I was asked to decompose the permutation $$\sigma = \begin{pmatrix} 1 & 2 & 3 & 4 & 5\\ 2 & 3 & 4 & 5 & 1 \\ \end{pmatrix} = (12345) \in S_5$$ into a product of two permutations, each with order 2.
I don't think that it is possible since the $\sigma$ is of order 5. But how can I show this mathematically?
On
The fact that $\sigma$ is of order $5$ doesn't imply that it can't be the product of two permutations of order $2$. That would only be the case if those permutations commute.
You can find two such permutations by trial and error. A permutation of order $2$ only has cycles of length $1$ (fixed points) and $2$ (transpositions).

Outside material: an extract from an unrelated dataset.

Simulation summary

Within Boltzmann equation in the hybrid HSE06, with B's mass set to 27, Be2VBO6 (C2) (temperature: 300, grain: 20, mass of: B, mass: 27.0) is found to have a share of the lattice thermal conductivity that is tunnelling between modes at 300 K by the Boltzmann equation in HSE06, with one element's mass changed of 1.24 %, a share of the heat-carrying phonons' scattering that is by four-phonon collisions at 300 K by the Boltzmann equation in HSE06, with one element's mass changed of 2.7 %, a free path beyond which half of the heat is carried at 300 K by the Boltzmann equation in HSE06, with one element's mass changed of 56.9 nm, a lattice thermal conductivity along a at 300 K by the Boltzmann equation in HSE06, with one element's mass changed of 24.44 W/(m K), a lattice thermal conductivity along b at 300 K by the Boltzmann equation in HSE06, with one element's mass changed of 22.98 W/(m K) and a lattice thermal conductivity along c at 300 K by the Boltzmann equation in HSE06, with one element's mass changed of 17.71 W/(m K).
Ta3Ge (No. 63) was studied in Meep, on r2SCAN, where its contrast of the mask's dense lines equals 94.2 % and its mask's difference in best focus between two pitches equals 6.9 nm.
Within r2SCAN, W5Re3 (No. 115) is found to have a calculated band gap of 0.00 eV.
Within G0W0@r2SCAN, NaBiInF6 (No. 216) is found to have a narrowing of the bands at the Fermi level by G0W0 from r2SCAN of -8 %, an occupied bandwidth by G0W0 from r2SCAN of 0.67 eV and a quasiparticle weight Z at the Fermi level by G0W0 from r2SCAN of 0.57.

There are only two different types of transpositions with respect to the cycle $(12345)$, namely $(12)$ and $(13)$, so there aren't that many choices to try.
It is difficult to predict the order of the permutation $\sigma\rho$ just from the order of the permutations $\sigma$ and $\rho$. In this case, we may use $\sigma = (1 5)(2 4)$ and $\rho = (5 2)(4 3)$. Both clearly have order $2$ (being the product of two disjoint $2$-cycles), but we have $$ \sigma\rho = (1 5)(2 4)(5 2)(4 3) = (12345) $$ when read left-to-right. If you prefer reading these products right-to-left, then use $\rho\sigma$ instead.
(This was found by trial and error using WolframAlpha because I'm too lazy to find pen and paper, and I have internet available.)